Thread: "SELECT IN" Still Broken in 7.4b
I'm sure many on this list are sick of hearing about this problem, but it was on the fix list for 7.4, but doesn't appear to have been changed. You can see one of the many threads on the problem at: http://archives.postgresql.org/pgsql-sql/2003-05/msg00352.php Basically, queries of the form SELECT <rows> FROM <table> WHERE <row> IN (<list of values>) take forever for high numbers of rows in the IN clause. We've done timing on 7.3 and 7.4b and there is no speed improvement on these queries. Does anyone know what the status of this bug is? -- _______________________________________________________________________ Front Logic Inc. Tel: 306.653.2725 x14 226 Pacific Ave or 1.800.521.4510 x14 Saskatoon, SK Fax: 306.653.0972 S7K 1N9 Canada Cell: 306.717.2550 http://www.frontlogic.com mike.winter@frontlogic.com
On Wed, 20 Aug 2003, Mike Winter wrote: > I'm sure many on this list are sick of hearing about this problem, but it > was on the fix list for 7.4, but doesn't appear to have been changed. IN (subselect) was changed for 7.4 (although I'm not sure of the list mentions the difference). I don't know of any major changes to IN (valuelist) though.

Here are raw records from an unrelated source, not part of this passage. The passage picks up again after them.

First-principles data

According to r²SCAN, Mg1 O6 Pb2 Te1 (Fm3̄m, cubic) has a formation energy of -1.61 eV per atom.

According to r2SCAN+rVV10, Ag2 K1 Nb1 Se4 (Ama2, orthorhombic) has a formation energy of -0.73 eV per atom.

When Bi2O3 (monoclinic, P21/c) is measured, the formation enthalpy is -574 kJ/mol (298 K). At the GGA-PBE level, bismuth oxide (Pccn, orthorhombic) shows a formation energy of -1.18 eV per atom.

At the r²SCAN level, elpasolite Rb₂KCoF₆ shows a formation energy of -2.77 eV per atom.

According to GGA-PBE, Be5 Ge3 N10 Si2 (P1, triclinic) has a formation energy of -0.81 eV per atom.

At the r2SCAN+rVV10 level, NaBrF4 (I4/mcm) shows a formation energy of -1.72 eV per atom.

According to r²SCAN, Mn3Co8Si5 (Pm-3m) has a formation energy of -0.48 eV per atom.

At the r²SCAN level, LaCu (Pnma) shows a formation energy of -0.16 eV per atom.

{"formula": "monoclinic HfO2", "sg": "P21/c", "case": "S on O's site, charge -1, spin 1/2, on the O site with 3 Hf at a mean 2.08 Å, about C1 symmetry, nucleus: O with 3 Hf at 2.02 to 2.15 Å, 2.15 Å from the atom with the most spin", "xc": "PBEsol on HSE06 geometries", "Fermi contact hyperfine coupling a_iso of ¹⁷O [MHz]": -1.38, "uniaxial hyperfine constant b of the oxygen-17 nucleus (A∥ = a + 2b) [MHz]": -1.76, "oxygen-17 quadrupole coupling constant (QCC) [MHz]": 1.24, "spin density integrated over the atom's Voronoi cell [electrons]": 0.046}
{"formula": "alpha-quartz SiO2", "sg": "P3221", "case": "B on Si's site next to C on O's site, charge -1, spin 1, about C1 symmetry, nucleus: O with 1 B at 1.47 Å and 1 Si at 1.58 Å, 2.48 Å from the atom with the most spin", "xc": "r²SCAN on HSE06 geometries", "remark": "in a test radical the isotropic part was over 25% off the all-electron value", "Fermi contact hyperfine coupling a_iso of ¹⁷O [MHz]": -15.3, "uniaxial hyperfine constant b of the oxygen-17 nucleus (A∥ = a + 2b) [MHz]": -4.01}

Compound, Symmetry, Theory, Electric field gradient (EFG) Vzz at scandium nuclei [×10²¹ V/m²], ηQ(Sc), Sc quadrupolar coupling constant CQ (absolute value) [MHz], Highest Sc NQR frequency [MHz], Electric field gradient (EFG) Vzz at niobium nuclei [×10²¹ V/m²], ηQ(Nb)
Sc-Nb-Zn compound ScNbZn6, P4/mmm, r²SCAN, 0.60, 0.00, 3.17, 0.679, -3.10, 0.00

Calculated properties

| Crystal | Symmetry | System | observed | Functional | Remark | Result |
|---|---|---|---|---|---|---|
| BaPbZr₂O₆ | P4/mmm, No. 123 | - | - | DFT-PBEsol | doubtful | m_h* (harmonic average over directions) 1.520 m_e |
| Zr₂HfO₆ | P3̄m1, No. 164 | at a pressure of 2.5 GPa | - | DFT-r2SCAN | - | m_h* (harmonic average over directions) 0.711 m_e |
| HFeO₂ | P1̄, No. 2 | at a pressure of 4 GPa | - | DFT-PBEsol | - | d_max from H to its first coordination shell 1.201 Å; volumetric strain -2.542 % |
| BeZnSnGeP₄ | I4̄, No. 82 | under +1.5% shear between [001] and [110] | - | SevenNet-0+D3(BJ) (machine-learned potential) | - | strain energy E_s 0.455 meV atom⁻¹; σ_shear 0.508 GPa |
| CrTiVN₃ | P3m1, No. 156 | - | - | PET-OMat-S (machine-learned potential) | - | lowest q = 0 optical phonon frequency ν_opt (minus sign if imaginary) 97.71 cm-1 |
| LaRhGe₃ | I4mm, No. 107 | (110) plane strained biaxially by +2.4% | - | DFT-PBEsol | - | average volume per atom 19.9 Å^3/atom |
| ordered Ge₀.₂₅Si₀.₇₅ | P3m1, No. 156 | uniaxial strain ε = -1.6% along [0001] | - | MACE-MPA-0 (machine-learned potential) | - | lowest q = 0 optical phonon frequency ν_opt (minus sign if imaginary) 114.0 cm-1 |
| L12 Ag₃In | - | (111) in-plane biaxial strain of +1.6%, no out-of-plane cell relaxation | - | DFT-PBE | doubtful | density of states N(E) averaged over approximately E_F ± 0.2 eV 0.325 states/eV per atom |
| In2SeS | - | sheet | - | SCAN | - | calculated band gap 2.06 eV |
| BaPbHf₂O₆ | P4/mmm, No. 123 | - | - | DFT-PBE | doubtful | m_h* (harmonic average over directions) 1.403 m_e |
| ordered GaP₀.₂₅As₀.₇₅ | R3m, No. 160 | uniaxial strain ε = -3% along [0001] | - | GFN1-xTB (tight binding) | - | average volume per atom 23.2 Å^3/atom |
| HfNbFe₄ | F4̄3m, No. 216 | - | - | LAK | - | density of states N(E) averaged over approximately E_F ± 0.2 eV 0.683 states/eV per atom; degree of spin polarisation around E_F 21.19 %; highest spin magnetic moment among all atomic sites 2.544 μB |
| MnRhAg₂ | Fm3̄m, No. 225 | at a pressure of 3 GPa | - | DFT-PBE | doubtful | cell length a 6.338 Å; calculated density 9.747 g/cc; average distance from each atom to its closest neighbor 2.744 Å |
| ordered MoS₀.₅Se₀.₅Te | P3m1, No. 156 | (0001) in-plane biaxial strain of +1.5%, no out-of-plane cell relaxation | - | PBE+D3(BJ) | - | calculated direct band gap 0.241 eV |
| rock-salt ZnO | Fm3̄m, No. 225 | uniaxial strain ε = -1% along [110] | - | SevenNet-l3i5+D3(BJ) (machine-learned potential) | - | strain energy E_s 0.584 meV atom⁻¹; axial stress under uniaxial loading (tensile positive) -1.894 GPa |
| Ca₃ReH₇ | P6₃/mmc, No. 194 | - | - | DFT-PBE | - | E_f -0.47 eV/atom |
| Cs₃Bi₂Br₉ | P3̄m1, No. 164 | - | optical gap = 2.6 eV (trigonal layered perovskite derivative, powder, UV-vis diffuse reflectance) | DFT-PBEsol | - | calculated band gap 2.39 eV |
| CrO3 | Ama2 | - | - | PBE+D3(BJ) | without LO-TO splitting | ω_max(Γ) 1050 cm-1 |
| chalcopyrite CuAlSe2 | I-42d | - | density = 4.7 g/cm³ (chalcopyrite), a = 5.61 Å (298 K) | DFT-PBEsol | - | calculated density 4.817 g/cc; average distance from each atom to its closest neighbor 2.402 Å; cell length a 5.569 Å; cell length c 11.05 Å; mean distance between the aluminum site and the 4 closest atoms 2.412 Å |
| WCrO₆ | P4/mmm, No. 123 | - | - | MACE-MPA-0 (machine-learned potential) | - | average volume per atom 13.6 Å^3/atom |
| Li2TiWO6 | P4/mmm | - | - | DFT-PBEsol | - | average volume per atom 11.3 Å^3/atom |
| PdNiSi2 | Pmc21 | -1% uniaxial strain along [001] | - | DFT-PBEsol | - | average volume per atom 13.1 Å^3/atom |
| WTe₂ | - | 2D sheet, +0.8% equibiaxial in-plane strain | - | DFT-PBE | - | electron work function 4.42 eV |
| ordered Hg₀.₅Zn₀.₅Se₀.₅Te₀.₅ | R3m, No. 160 | uniaxial strain ε = +1% along [112̄0] | - | DFT-PBE | - | lowest q = 0 optical phonon frequency ν_opt (minus sign if imaginary) 29.59 cm-1 |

{"formula": "EuGa", "sg": "C2/m, #12", "xc": "DFT (PBE)", "density ρ [g/cc]": 7.07, "formation energy ΔEcp relative to the most competing phases [meV/atom]": -10, "cohesive energy [eV/atom]": 2.78, "N(EF) [per eV per atom]": 0.96}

On Wed, 20 Aug 2003, Stephan Szabo wrote: > > On Wed, 20 Aug 2003, Mike Winter wrote: > > > I'm sure many on this list are sick of hearing about this problem, but it > > was on the fix list for 7.4, but doesn't appear to have been changed. > > IN (subselect) was changed for 7.4 (although I'm not sure of the list > mentions the difference). I don't know of any major changes to IN > (valuelist) though. Thanks, Stephan. I was really hoping that the IN(valuelist) was going to be changed at the same time, because it really is unusable for anything over a couple of thousand values. -- _______________________________________________________________________ Front Logic Inc. Tel: 306.653.2725 x14 226 Pacific Ave or 1.800.521.4510 x14 Saskatoon, SK Fax: 306.653.0972 S7K 1N9 Canada Cell: 306.717.2550 http://www.frontlogic.com mike.winter@frontlogic.com
> Thanks, Stephan. I was really hoping that the IN(valuelist) was going to > be changed at the same time, because it really is unusable for anything > over a couple of thousand values. Changed to do what? I suppose that the ability to combine several index scans via a bitmap would help to linearize those, but that is far from an IN(valuelist) specific enhancement.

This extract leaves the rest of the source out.